Whew, it’s good to be back on the grid after 36 powerless hours following Sunday’s storm. I know what it’s like to live without electricity. I do that every summer for a week on Smuttynose Island. But blackouts here in Atlantic Heights are rare.
I was typing like the Energizer Bunny long after midnight when–BLAM–total darkness, and total silence. No more humming lightbulbs or buzzing refrigerator motor. No more New Age background music on Pandora. I felt my way to the bedroom with only the vague glow of the waxing gibbous moon.
There was still no power the next morning, nor the next. No newspaper, no computer, and thanks to a cleverly bundled Internet deal, no phone. I found an old wind-up alarm clock, but couldn’t locate a single battery-operated radio. It was great, at first, having an excuse for not working, or loading the dishwasher, or vacuuming, or making that appointment with the dentist.

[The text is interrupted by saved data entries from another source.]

film of ScCu₂Zn on Ge(110) by ML-r2SCAN with HSE06 band edges (remark: this method failed a lab check) -> n-SBH 0.4 eV
film of Au₂Pb on CdS(0001) by ML-r2SCAN with HSE06 band edges (remark: this method failed a lab check) -> n-SBH 0.3 eV
film of TaPt₂ on N-terminated diamond(001) by ML-r2SCAN with HSE06 band edges (remark: this method failed a lab check) -> n-SBH 3.4 eV
film of Ru₂P on GaN(0001̄) by ML-r2SCAN with HSE06 band edges (remark: this method failed a lab check) -> n-SBH 1.1 eV
OsO2 on AlP(001) by ML-r2SCAN with HSE06 band edges (remark: this method failed a lab check) -> n-SBH 1.1 eV
film of AuSn on InP(001) by ML-r2SCAN with HSE06 band edges (remark: this method failed a lab check) -> n-SBH 0.4 eV
film of Ni₂B on ZnSe(001) by ML-r2SCAN with HSE06 band edges (remark: this method failed a lab check) -> n-SBH 1.3 eV
TaPd3 on SiGe(110) by ML-r2SCAN with HSE06 band edges (remark: this method failed a lab check) -> n-SBH 0.7 eV
film of ZrB₁₂ on 4H-SiC(0001) by ML-r2SCAN with HSE06 band edges (remark: this method failed a lab check) -> n-SBH 0.9 eV
VN on Ge(001) by ML-r2SCAN with HSE06 band edges (remark: this method failed a lab check) -> n-SBH 0.7 eV
film of ZrNi₂Ga on ZnS(001) by ML-r2SCAN with HSE06 band edges (remark: this method failed a lab check) -> n-SBH 1.0 eV
film of MgPd on ZnO(101̄0) by ML-r2SCAN with HSE06 band edges (remark: this method failed a lab check) -> n-SBH -0.1 eV
TiNi2Ga on GaN(000-1) by ML-r2SCAN with HSE06 band edges (remark: this method failed a lab check) -> n-SBH 0.9 eV
film of MgIn on SiGe(001) by ML-r2SCAN with HSE06 band edges (remark: this method failed a lab check) -> n-SBH 0.6 eV
film of Y₅Sn₃ on 6H-SiC(0001̄) by ML-r2SCAN with HSE06 band edges (remark: this method failed a lab check) -> n-SBH 1.4 eV
film of WGe₂ on ZnO(101̄0) by ML-r2SCAN with HSE06 band edges (remark: this method failed a lab check) -> n-SBH 0.0 eV
TiRu on AlP(001) by ML-r2SCAN with HSE06 band edges (remark: this method failed a lab check) -> n-SBH 0.6 eV
film of CoGa₃ on AlGaN₂(0001̄) by ML-r2SCAN with HSE06 band edges (remark: this method failed a lab check) -> n-SBH 1.9 eV
film of Ti₅Ge₃ on InAlP₂(001) by ML-r2SCAN with HSE06 band edges (remark: this method failed a lab check) -> n-SBH 1.1 eV
Ti3AlC2 on H-terminated diamond(110) by ML-r2SCAN with HSE06 band edges (remark: this method failed a lab check) -> n-SBH 4.9 eV
film of Sc₃RuC₄ on N-terminated diamond(001) by ML-r2SCAN with HSE06 band edges (remark: this method failed a lab check) -> n-SBH 3.4 eV
film of Zr₅Si₃ on O-terminated diamond(001) by ML-r2SCAN with HSE06 band edges (remark: this method failed a lab check) -> n-SBH 3.2 eV
film of V₃Ge on Si(111), with W segregation by ML-r2SCAN with HSE06 band edges (remark: this method failed a lab check) -> n-SBH 0.4 eV
film of Rh₂Sb on 4H-SiC(0001) by ML-r2SCAN with HSE06 band edges (remark: this method failed a lab check) -> n-SBH 1.4 eV
YSb on AlN(10-10) by ML-r2SCAN with HSE06 band edges (remark: this method failed a lab check) -> n-SBH 2.5 eV
film of Pt₃Pb on Ge(111) by ML-r2SCAN with HSE06 band edges (remark: this method failed a lab check) -> n-SBH 0.7 eV
film of Cu₂Sb on Ge(001) by ML-r2SCAN with HSE06 band edges (remark: this method failed a lab check) -> n-SBH 0.5 eV
film of ZrRuSi on AlP(110) by ML-r2SCAN with HSE06 band edges (remark: this method failed a lab check) -> n-SBH 0.6 eV
film of Ta₂AlC on F-terminated diamond(001) by ML-r2SCAN with HSE06 band edges (remark: this method failed a lab check) -> n-SBH 1.0 eV
TiB on β-Ga2O3(-201) by ML-r2SCAN with HSE06 band edges (remark: this method failed a lab check) -> n-SBH -0.3 eV
film of ZrIr₃ on AlSb(001) by ML-r2SCAN with HSE06 band edges (remark: this method failed a lab check) -> n-SBH 1.0 eV
film of ScCu₂Ga on 4H-SiC(0001) by ML-r2SCAN with HSE06 band edges (remark: this method failed a lab check) -> n-SBH 1.3 eV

Machine-learning estimates for real and hypothetical materials (not calculations):

According to ML-r2SCAN+rVV10, against HSE06's band edges, Si at the P position (SiP) in InP (F-43m) has a defect's deepest level, from the nearer band edge of 0.263 eV.

At the ML-DFT (r2SCAN) level, PtTa4Cr (P4/mmm) shows an interband ε2 (3 eV) of 17.5.

At the ML-r2SCAN+U level, Mg2TeMo3W5O26 (Aea2) shows a vibrational free energy (600 K) of -46 meV/atom.

According to ML-r2SCAN shifted to the HSE06 gap, Al2TeS2 (P3221) has a direct absorption at 589 nm of 0.0 per μm.

At the ML-r2SCAN+rVV10 level, Ba2MgCu2 (R-3m) shows an interband ε2 (2 eV) of 8.6.

At the ML-r2SCAN+rVV10 shifted to the HSE06 gap level, Tl2ZrF6 (R-3) shows a refractive index at 589 nm (across c) of 1.76.

According to ML-DFT (r2SCAN), Ni6Sn2B (P-62m) has a permittivity at 633 nm (ε2) of 20.4.

According to ML-r2SCAN+U+rVV10 shifted to the HSE06 gap, Se2H14F2Fe2N2O10S2 (P-1) has a Abbe number of 37.8.

At the ML-DFT (r2SCAN) level, ThC2 (C2/c) shows a plasmonic quality −ε1/ε2 at 633 nm of 1.17.

According to ML-DFT (r2SCAN), Ti2ZnAl6 (P63/m) has a lowest plasma frequency of 3.00 eV.

According to ML-r2SCAN shifted to the HSE06 gap, PoBi2TeCl2O6 (P21/m) has an efficiency of an ideal solar cell 0.5 μm thick by direct absorption of 0.6 %.

According to ML-DFT (r2SCAN), CuTaN2 (R-3m) has a mean sound speed of 2.93 km/s.

According to ML-hybrid DFT (HSE06), KPS3F6 (C2/m) has a predicted band gap with spin-orbit coupling of 3.76 eV.

At the ML-DFT (r2SCAN) level, BaCuSi (P213) shows a reflectance (650 nm) of 46.7 %.

At the ML-DFT (r2SCAN) level, In2BrF5 (Pnma) shows a distance to the next conduction band of 1.15 eV.

At the ML-DFT (r2SCAN) level, Zr2NbIn (P4/mmm) shows a reflectance (633 nm) of 50.1 %.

interface between MnSi and InAlAs2(110) | ML-r²SCAN | interface energy 2.17 J/m²
interface between Ta2Ni and Si(111) | ML-r²SCAN | interface energy 0.09 J/m²
Mo2B on H-terminated diamond(001) | ML-r²SCAN | interface energy 3.28 J/m²
interface between VN and ZnO(10-10) | ML-r²SCAN | interface energy 0.19 J/m²
interface between Ta5Si3 and In2AsP(001) | ML-r²SCAN | interface energy 0.97 J/m²
interface between EuSi2 and Si(100), with segregated La | ML-r²SCAN | interface energy 0.70 J/m²
interface between RuAl and BeTe(001) | ML-r²SCAN | interface energy 1.04 J/m²
interface between CuSe2 and ZnO(10-10) | ML-r²SCAN | interface energy 0.98 J/m²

Then suddenly it was dark again, and cold. I found six candles, all with different uncooperative scents. I found three flashlights. I wrapped myself in a blanket and drank melted chocolate ice cream and watched the candles flicker.
Funny how quickly a house turns into a cave when the power goes out. Curious too how briefly we’ve become addicted to everything that feeds on the electricity that leaks mysteriously from the walls. There are people my parents age who recall living without electricity. By the second day, I swear, I was already adjusting. Although, I will admit, making a toasted cheese sandwich on a gas stove by candlelight could be fatal.
Sure, I was thrilled when the lights came on – all of them at once – at 2 p.m. on Tuesday. Apparently I had tripped every switch by habit in the dark. But it was important, if only briefly, to feel a connection to my ancestors, all of them, whose minds were clearer and whose thoughts were deeper before the wires and the plugs and poles and the cords came. As an historian, I need to visit those times more often because, since pretty much the dawn of humankind, the phone never rang and darkness came early.